Each line must appear in the answer exactly as it does in the data.

■ Dataset excerpt ■
::::::::
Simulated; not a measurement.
{"formula": "Ti5Si3", "space_group": "P6_3/mcm", "property": "relaxed structure and ground state", "method": {"name": "revPBE", "program": "dft", "in_general": "The crystal is relaxed with density functional theory in a plane-wave PAW code, using revPBE, a GGA functional, with spin. DFT starts from a learned potential's guess (PET-MAD or PET-OMat) where that lies near the starting structure, and from the starting structure too where the guess goes far. A few collinear magnetic orders are tried wherever a moment survives, and the relaxation keeps the starting symmetry unless such an order lowers it. All this is at 0 K, for perfectly ordered crystals, without zero-point energy, spin–orbit coupling, a Hubbard U or long-range dispersion forces."}, "structure": {"cell": {"a": 7.506, "c": 5.16}, "sites": [["Ti", "4d", "1/3", "2/3", 0], ["Ti", "6g", 0.2507, 0, 0.25], ["Si", "6g", 0.6082, 0, 0.25]], "relaxed_in": "revPBE", "starting_structure": "a measured one from the Crystallography Open Database", "before_relaxation": {"space_group": "P6_3/mcm", "cell": {"a": 7.465, "c": 5.162}, "sites": [["Ti", "4d", "1/3", "2/3", 0], ["Ti", "6g", 0.23, 0, 0.25], ["Si", "6g", 0.6, 0, 0.25]]}}, "values": {"volume_Å3_per_atom": 15.74, "density_g_per_cm3": 4.27, "formation_energy_eV_per_atom": -0.756, "band_gap_eV": 0.0, "magnetic_order": "none"}, "measured": ["Measured at an unlisted temperature: a = 7.465 Å and c = 5.162 Å (Journal of Metals 3, 772, 1951; COD 1541130). The relaxed volume is 1.1% larger. In the measured cell, the relaxed fractional coordinates put every atom within 0.16 Å of its measured place."], "notes_on_the_results": {"notes": ["Relaxed Ti₅Si₃: space group P6_3/mcm, 16 atoms in the primitive cell, 15.74 Å³ per atom, 4.27 g/cm³", "Neighbours: Ti1 has 8 Ti (2 at 2.58 and 6 at 3.14 Å) and 6 Si at 2.65 Å. Ti2 has 5 Si (2 at 2.58, 1 at 2.68 and 2 at 2.79 Å) and 10 Ti (4 at 3.14, 4 at 3.19 and 2 at 3.26 Å). Si has 9 Ti at 2.58 to 2.79 Å. The shortest Si–Si distance is 3.05 Å.", "Formation energy: −0.756 eV per atom, from hcp Ti (space group P6_3/mmc) and Si (space group Fd-3m).", "Magnetism: no moments. No lower state came from starting with parallel or opposed spins.", "Band gap (revPBE): none, so it is a metal. The density of states at the Fermi level, averaged over about 0.1 eV, is 0.56 per eV per atom."]}, "run_times": {"this_calculation": ["revPBE single point, 10 runs (16 atoms): from 8 s (175 k-points, light settings) to 22 s (175 k-points, spin-polarised, light settings) on 4 vCPUs (Intel Xeon), summing to 2.5 min.", "revPBE single point, 2 runs (32 atoms, 100 k-points, spin-polarised, light settings): 20 to 24 s each on 16 vCPUs (AMD EPYC).", "revPBE relaxation (16 atoms, 200 k-points, 7 steps): 26 s on 4 vCPUs (Intel Xeon).", "revPBE single point with band energies (16 atoms, 216 k-points, bands at 104 k-points): 8 s on 16 vCPUs (AMD EPYC).", "Together these used 25 vCPU-minutes."]}}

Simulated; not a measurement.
{"formula": "CaLa2In", "space_group": "P4/mmm", "property": "plasma frequency and Fermi velocity", "method": {"name": "r²SCAN", "program": "The DFT code and BoltzTraP2 26.3.1", "known_error": "In our tests on 28 metals, its plasma frequencies missed the measured ones by 13% in the median and were mostly too high, most of all in the magnets Fe and FeSn, at 1.7 and 2.6 times the measured."}, "notes": ["BoltzTraP2 interpolated the bands from 150 irreducible k-points. The sums over the Fermi surface are at 300 K, without spin–orbit coupling. The plasma frequency is Drude's, unscreened. All electrons are taken to have one mean free path λ, which isn't calculated. Correlations that make electrons heavier are left out."], "values": {"plasma_frequency_eV": 2.87, "rms_fermi_velocity_1e5_m_per_s": 3.55, "resistivity_times_mean_free_path_1e-16_ohm_m2": 22.2, "lowest_plasma_frequency_eV": 1.72, "highest_plasma_frequency_eV": 3.29, "resistivity_times_mean_free_path_along_best_axis_1e-16_ohm_m2": 17.4, "resistivity_times_mean_free_path_along_worst_axis_1e-16_ohm_m2": 50.4}, "structure": {"cell": {"a": 5.102, "c": 5.073}, "sites": [["Ca", "1a", 0, 0, 0], ["La", "2e", 0, 0.5, 0.5], ["In", "1c", 0.5, 0.5, 0]], "relaxed_in": "r²SCAN", "starting_structure": "a calculated one from the Alexandria database"}, "ground_state": {"method": "r²SCAN", "program": "dft", "energy_above_hull_meV_per_atom": 94, "magnetic_order": "none"}, "notes_on_the_results": {"notes": ["The plasma frequency is 3.29 eV in the ab plane and 1.72 along c, with a root mean square of 2.87. On their own k-mesh, these sums have 0.82 states per eV and atom at the Fermi level.", "The resistivity times λ is 17.4 × 10⁻¹⁶ Ω m² in the ab plane and 50.4 along c, with a harmonic mean of 22.2."]}, "run_times": {"this_property": ["r²SCAN single point with band energies, 3 runs (4 atoms, 320 k-points): from 14 s (bands at 150 k-points) to 23 s (bands at 320 k-points) on 4 vCPUs (Intel Xeon), summing to 54 s.", "BoltzTraP2, band interpolation and Boltzmann transport, 2 runs (4 atoms): 2 s (5 bands, 70 irreducible k-points) and 4 s (6 bands, 150 irreducible k-points) on 4 vCPUs (AMD EPYC).", "Together these used 4.0 vCPU-minutes."]}}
::::::::
■ Answer to this problem ■
Simulated; not a measurement.
{"formula": "Ti5Si3", "space_group": "P6_3/mcm", "property": "relaxed structure and ground state", "method": {"name": "revPBE", "program": "dft", "in_general": "The crystal is relaxed with density functional theory in a plane-wave PAW code, using revPBE, a GGA functional, with spin. DFT starts from a learned potential's guess (PET-MAD or PET-OMat) where that lies near the starting structure, and from the starting structure too where the guess goes far. A few collinear magnetic orders are tried wherever a moment survives, and the relaxation keeps the starting symmetry unless such an order lowers it. All this is at 0 K, for perfectly ordered crystals, without zero-point energy, spin–orbit coupling, a Hubbard U or long-range dispersion forces."}, "structure": {"cell": {"a": 7.506, "c": 5.16}, "sites": [["Ti", "4d", "1/3", "2/3", 0], ["Ti", "6g", 0.2507, 0, 0.25], ["Si", "6g", 0.6082, 0, 0.25]], "relaxed_in": "revPBE", "starting_structure": "a measured one from the Crystallography Open Database", "before_relaxation": {"space_group": "P6_3/mcm", "cell": {"a": 7.465, "c": 5.162}, "sites": [["Ti", "4d", "1/3", "2/3", 0], ["Ti", "6g", 0.23, 0, 0.25], ["Si", "6g", 0.6, 0, 0.25]]}}, "values": {"volume_Å3_per_atom": 15.74, "density_g_per_cm3": 4.27, "formation_energy_eV_per_atom": -0.756, "band_gap_eV": 0.0, "magnetic_order": "none"}, "measured": ["Measured at an unlisted temperature: a = 7.465 Å and c = 5.162 Å (Journal of Metals 3, 772, 1951; COD 1541130). The relaxed volume is 1.1% larger. In the measured cell, the relaxed fractional coordinates put every atom within 0.16 Å of its measured place."], "notes_on_the_results": {"notes": ["Relaxed Ti₅Si₃: space group P6_3/mcm, 16 atoms in the primitive cell, 15.74 Å³ per atom, 4.27 g/cm³", "Neighbours: Ti1 has 8 Ti (2 at 2.58 and 6 at 3.14 Å) and 6 Si at 2.65 Å. Ti2 has 5 Si (2 at 2.58, 1 at 2.68 and 2 at 2.79 Å) and 10 Ti (4 at 3.14, 4 at 3.19 and 2 at 3.26 Å). Si has 9 Ti at 2.58 to 2.79 Å. The shortest Si–Si distance is 3.05 Å.", "Formation energy: −0.756 eV per atom, from hcp Ti (space group P6_3/mmc) and Si (space group Fd-3m).", "Magnetism: no moments. No lower state came from starting with parallel or opposed spins.", "Band gap (revPBE): none, so it is a metal. The density of states at the Fermi level, averaged over about 0.1 eV, is 0.56 per eV per atom."]}, "run_times": {"this_calculation": ["revPBE single point, 10 runs (16 atoms): from 8 s (175 k-points, light settings) to 22 s (175 k-points, spin-polarised, light settings) on 4 vCPUs (Intel Xeon), summing to 2.5 min.", "revPBE single point, 2 runs (32 atoms, 100 k-points, spin-polarised, light settings): 20 to 24 s each on 16 vCPUs (AMD EPYC).", "revPBE relaxation (16 atoms, 200 k-points, 7 steps): 26 s on 4 vCPUs (Intel Xeon).", "revPBE single point with band energies (16 atoms, 216 k-points, bands at 104 k-points): 8 s on 16 vCPUs (AMD EPYC).", "Together these used 25 vCPU-minutes."]}}

Simulated; not a measurement.
{"formula": "CaLa2In", "space_group": "P4/mmm", "property": "plasma frequency and Fermi velocity", "method": {"name": "r²SCAN", "program": "The DFT code and BoltzTraP2 26.3.1", "known_error": "In our tests on 28 metals, its plasma frequencies missed the measured ones by 13% in the median and were mostly too high, most of all in the magnets Fe and FeSn, at 1.7 and 2.6 times the measured."}, "notes": ["BoltzTraP2 interpolated the bands from 150 irreducible k-points. The sums over the Fermi surface are at 300 K, without spin–orbit coupling. The plasma frequency is Drude's, unscreened. All electrons are taken to have one mean free path λ, which isn't calculated. Correlations that make electrons heavier are left out."], "values": {"plasma_frequency_eV": 2.87, "rms_fermi_velocity_1e5_m_per_s": 3.55, "resistivity_times_mean_free_path_1e-16_ohm_m2": 22.2, "lowest_plasma_frequency_eV": 1.72, "highest_plasma_frequency_eV": 3.29, "resistivity_times_mean_free_path_along_best_axis_1e-16_ohm_m2": 17.4, "resistivity_times_mean_free_path_along_worst_axis_1e-16_ohm_m2": 50.4}, "structure": {"cell": {"a": 5.102, "c": 5.073}, "sites": [["Ca", "1a", 0, 0, 0], ["La", "2e", 0, 0.5, 0.5], ["In", "1c", 0.5, 0.5, 0]], "relaxed_in": "r²SCAN", "starting_structure": "a calculated one from the Alexandria database"}, "ground_state": {"method": "r²SCAN", "program": "dft", "energy_above_hull_meV_per_atom": 94, "magnetic_order": "none"}, "notes_on_the_results": {"notes": ["The plasma frequency is 3.29 eV in the ab plane and 1.72 along c, with a root mean square of 2.87. On their own k-mesh, these sums have 0.82 states per eV and atom at the Fermi level.", "The resistivity times λ is 17.4 × 10⁻¹⁶ Ω m² in the ab plane and 50.4 along c, with a harmonic mean of 22.2."]}, "run_times": {"this_property": ["r²SCAN single point with band energies, 3 runs (4 atoms, 320 k-points): from 14 s (bands at 150 k-points) to 23 s (bands at 320 k-points) on 4 vCPUs (Intel Xeon), summing to 54 s.", "BoltzTraP2, band interpolation and Boltzmann transport, 2 runs (4 atoms): 2 s (5 bands, 70 irreducible k-points) and 4 s (6 bands, 150 irreducible k-points) on 4 vCPUs (AMD EPYC).", "Together these used 4.0 vCPU-minutes."]}}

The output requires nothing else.